- Work to complete
Below are some records; output exactly the lines from the line with "Schottky barrier Φ_p: 0.864 eV" to the line with "Pr2MnN2Cl2 (space group", both ends kept, and nothing more.

- Dataset entries
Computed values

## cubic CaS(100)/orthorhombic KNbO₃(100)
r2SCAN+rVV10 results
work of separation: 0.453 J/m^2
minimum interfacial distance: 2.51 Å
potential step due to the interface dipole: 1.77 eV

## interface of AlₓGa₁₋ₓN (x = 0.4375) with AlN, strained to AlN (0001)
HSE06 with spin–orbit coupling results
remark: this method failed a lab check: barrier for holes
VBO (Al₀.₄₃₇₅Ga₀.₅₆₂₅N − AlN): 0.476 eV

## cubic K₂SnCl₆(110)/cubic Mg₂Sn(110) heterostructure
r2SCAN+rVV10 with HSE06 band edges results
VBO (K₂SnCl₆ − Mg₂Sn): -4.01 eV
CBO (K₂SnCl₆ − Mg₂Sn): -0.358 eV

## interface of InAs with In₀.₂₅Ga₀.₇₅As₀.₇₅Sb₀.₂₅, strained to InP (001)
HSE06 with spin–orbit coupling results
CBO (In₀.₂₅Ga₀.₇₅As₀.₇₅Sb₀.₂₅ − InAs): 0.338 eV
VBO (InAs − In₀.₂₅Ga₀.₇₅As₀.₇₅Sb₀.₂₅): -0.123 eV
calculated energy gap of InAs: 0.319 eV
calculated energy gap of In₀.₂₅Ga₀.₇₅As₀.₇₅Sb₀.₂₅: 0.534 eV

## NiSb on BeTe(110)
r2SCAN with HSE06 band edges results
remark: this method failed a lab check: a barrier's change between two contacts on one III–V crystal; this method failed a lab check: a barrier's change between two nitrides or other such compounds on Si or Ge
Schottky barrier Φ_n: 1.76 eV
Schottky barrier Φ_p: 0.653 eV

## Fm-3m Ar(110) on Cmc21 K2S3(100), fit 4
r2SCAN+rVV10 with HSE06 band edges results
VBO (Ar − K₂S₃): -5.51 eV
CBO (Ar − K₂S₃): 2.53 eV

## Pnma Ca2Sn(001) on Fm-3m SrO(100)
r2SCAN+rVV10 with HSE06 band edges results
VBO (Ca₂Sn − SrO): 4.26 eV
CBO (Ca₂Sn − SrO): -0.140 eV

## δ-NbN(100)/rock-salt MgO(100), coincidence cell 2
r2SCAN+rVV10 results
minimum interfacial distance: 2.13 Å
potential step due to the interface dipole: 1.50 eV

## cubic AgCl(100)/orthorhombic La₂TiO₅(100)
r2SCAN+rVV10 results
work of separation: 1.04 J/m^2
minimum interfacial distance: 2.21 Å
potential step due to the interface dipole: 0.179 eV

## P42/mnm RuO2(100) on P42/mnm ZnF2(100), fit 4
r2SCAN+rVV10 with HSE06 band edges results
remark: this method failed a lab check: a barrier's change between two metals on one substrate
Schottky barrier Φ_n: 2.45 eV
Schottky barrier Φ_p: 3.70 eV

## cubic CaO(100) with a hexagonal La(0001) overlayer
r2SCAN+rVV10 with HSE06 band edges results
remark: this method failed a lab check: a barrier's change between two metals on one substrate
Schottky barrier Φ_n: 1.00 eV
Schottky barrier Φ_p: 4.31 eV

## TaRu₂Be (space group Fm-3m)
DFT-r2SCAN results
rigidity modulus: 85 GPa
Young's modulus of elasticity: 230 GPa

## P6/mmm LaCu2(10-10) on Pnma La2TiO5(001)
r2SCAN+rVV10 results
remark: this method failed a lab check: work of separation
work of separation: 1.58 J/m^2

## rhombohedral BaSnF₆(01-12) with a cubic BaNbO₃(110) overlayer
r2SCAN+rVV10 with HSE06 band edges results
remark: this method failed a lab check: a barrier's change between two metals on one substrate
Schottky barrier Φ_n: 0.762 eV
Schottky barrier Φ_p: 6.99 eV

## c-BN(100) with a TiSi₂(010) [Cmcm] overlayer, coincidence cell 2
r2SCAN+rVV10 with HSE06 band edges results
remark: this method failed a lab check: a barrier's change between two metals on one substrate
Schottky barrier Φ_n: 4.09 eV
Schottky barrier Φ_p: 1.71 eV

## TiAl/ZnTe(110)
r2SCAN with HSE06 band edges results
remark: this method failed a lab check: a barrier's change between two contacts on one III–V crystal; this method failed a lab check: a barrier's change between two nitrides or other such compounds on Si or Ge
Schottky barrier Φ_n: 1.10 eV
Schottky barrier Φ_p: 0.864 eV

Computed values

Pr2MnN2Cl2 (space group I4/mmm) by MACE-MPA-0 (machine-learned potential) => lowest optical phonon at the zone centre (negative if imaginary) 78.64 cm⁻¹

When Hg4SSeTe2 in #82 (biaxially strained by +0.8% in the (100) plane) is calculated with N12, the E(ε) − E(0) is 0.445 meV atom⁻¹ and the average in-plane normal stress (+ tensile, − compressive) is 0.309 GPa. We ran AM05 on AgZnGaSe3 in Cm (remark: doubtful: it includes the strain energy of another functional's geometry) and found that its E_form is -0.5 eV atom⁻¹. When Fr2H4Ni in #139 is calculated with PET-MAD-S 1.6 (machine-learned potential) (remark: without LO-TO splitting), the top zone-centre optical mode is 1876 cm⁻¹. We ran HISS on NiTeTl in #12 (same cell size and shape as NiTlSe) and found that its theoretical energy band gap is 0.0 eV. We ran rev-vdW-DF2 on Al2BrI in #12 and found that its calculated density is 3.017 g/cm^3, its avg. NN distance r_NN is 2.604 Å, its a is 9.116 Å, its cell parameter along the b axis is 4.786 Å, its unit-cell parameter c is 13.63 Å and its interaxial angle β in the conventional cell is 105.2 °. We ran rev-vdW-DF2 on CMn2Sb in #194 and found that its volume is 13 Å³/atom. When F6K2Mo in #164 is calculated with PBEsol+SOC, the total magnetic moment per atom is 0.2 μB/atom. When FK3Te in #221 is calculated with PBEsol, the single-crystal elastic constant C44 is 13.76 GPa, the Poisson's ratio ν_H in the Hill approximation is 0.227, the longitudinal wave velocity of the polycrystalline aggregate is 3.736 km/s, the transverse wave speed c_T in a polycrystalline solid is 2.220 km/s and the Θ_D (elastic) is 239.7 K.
---
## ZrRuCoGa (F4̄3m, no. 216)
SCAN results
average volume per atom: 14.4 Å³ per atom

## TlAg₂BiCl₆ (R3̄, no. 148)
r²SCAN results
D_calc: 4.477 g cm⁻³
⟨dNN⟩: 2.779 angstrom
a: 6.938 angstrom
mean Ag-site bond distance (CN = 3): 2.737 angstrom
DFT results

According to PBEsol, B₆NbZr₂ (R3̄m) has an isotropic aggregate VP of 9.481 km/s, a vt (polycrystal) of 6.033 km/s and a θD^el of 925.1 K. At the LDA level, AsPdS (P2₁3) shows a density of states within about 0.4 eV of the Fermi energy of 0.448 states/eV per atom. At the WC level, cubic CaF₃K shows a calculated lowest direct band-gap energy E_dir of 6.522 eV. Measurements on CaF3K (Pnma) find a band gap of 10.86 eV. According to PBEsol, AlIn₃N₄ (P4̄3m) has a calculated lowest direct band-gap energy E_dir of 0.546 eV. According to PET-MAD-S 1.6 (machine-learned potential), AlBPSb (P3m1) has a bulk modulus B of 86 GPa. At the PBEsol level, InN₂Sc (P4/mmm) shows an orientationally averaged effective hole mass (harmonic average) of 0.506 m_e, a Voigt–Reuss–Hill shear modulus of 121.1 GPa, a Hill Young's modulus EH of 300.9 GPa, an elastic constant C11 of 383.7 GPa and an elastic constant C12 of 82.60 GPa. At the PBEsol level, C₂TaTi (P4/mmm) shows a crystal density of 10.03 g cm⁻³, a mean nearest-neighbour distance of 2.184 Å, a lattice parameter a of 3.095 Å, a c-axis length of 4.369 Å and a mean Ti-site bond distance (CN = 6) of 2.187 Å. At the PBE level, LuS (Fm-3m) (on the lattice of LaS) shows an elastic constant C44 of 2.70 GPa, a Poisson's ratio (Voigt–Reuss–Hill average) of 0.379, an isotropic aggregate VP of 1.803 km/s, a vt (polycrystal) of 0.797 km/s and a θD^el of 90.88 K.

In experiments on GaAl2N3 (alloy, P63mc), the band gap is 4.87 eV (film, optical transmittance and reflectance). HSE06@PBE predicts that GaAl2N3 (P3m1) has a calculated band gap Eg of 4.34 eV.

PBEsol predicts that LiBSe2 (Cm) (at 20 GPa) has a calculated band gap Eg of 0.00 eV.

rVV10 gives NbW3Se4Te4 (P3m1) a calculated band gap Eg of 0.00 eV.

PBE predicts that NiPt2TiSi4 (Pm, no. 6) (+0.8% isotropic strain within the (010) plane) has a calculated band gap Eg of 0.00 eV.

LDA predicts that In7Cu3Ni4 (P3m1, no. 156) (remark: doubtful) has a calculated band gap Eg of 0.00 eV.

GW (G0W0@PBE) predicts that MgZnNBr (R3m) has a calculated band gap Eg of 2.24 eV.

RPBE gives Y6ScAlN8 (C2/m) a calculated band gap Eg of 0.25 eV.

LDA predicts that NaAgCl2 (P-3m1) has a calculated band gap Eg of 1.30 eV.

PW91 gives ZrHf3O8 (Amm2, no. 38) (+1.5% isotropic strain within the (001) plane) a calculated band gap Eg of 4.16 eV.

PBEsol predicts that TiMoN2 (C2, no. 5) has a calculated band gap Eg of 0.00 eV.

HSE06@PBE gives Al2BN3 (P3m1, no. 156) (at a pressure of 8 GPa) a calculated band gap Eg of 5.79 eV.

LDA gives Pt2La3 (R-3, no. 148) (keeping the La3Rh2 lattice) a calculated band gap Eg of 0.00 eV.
--
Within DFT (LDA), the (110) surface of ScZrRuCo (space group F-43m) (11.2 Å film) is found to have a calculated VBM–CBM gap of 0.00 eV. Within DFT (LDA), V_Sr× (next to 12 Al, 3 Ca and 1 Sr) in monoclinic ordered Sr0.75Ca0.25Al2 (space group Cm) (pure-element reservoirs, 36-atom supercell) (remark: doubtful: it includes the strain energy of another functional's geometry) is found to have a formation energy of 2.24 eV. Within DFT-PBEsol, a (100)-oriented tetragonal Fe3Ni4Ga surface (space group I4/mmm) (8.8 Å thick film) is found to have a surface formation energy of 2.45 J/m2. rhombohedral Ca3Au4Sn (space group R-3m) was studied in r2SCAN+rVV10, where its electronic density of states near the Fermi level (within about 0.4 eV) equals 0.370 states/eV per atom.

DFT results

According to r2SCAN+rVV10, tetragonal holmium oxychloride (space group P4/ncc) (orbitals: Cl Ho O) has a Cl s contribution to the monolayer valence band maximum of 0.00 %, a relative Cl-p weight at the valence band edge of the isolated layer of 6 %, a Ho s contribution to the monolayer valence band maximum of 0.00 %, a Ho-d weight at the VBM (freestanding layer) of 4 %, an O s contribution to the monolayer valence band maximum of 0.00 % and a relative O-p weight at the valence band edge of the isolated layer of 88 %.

- Worked solution
Schottky barrier Φ_p: 0.864 eV

Computed values

Pr2MnN2Cl2 (space group I4/mmm) by MACE-MPA-0 (machine-learned potential) => lowest optical phonon at the zone centre (negative if imaginary) 78.64 cm⁻¹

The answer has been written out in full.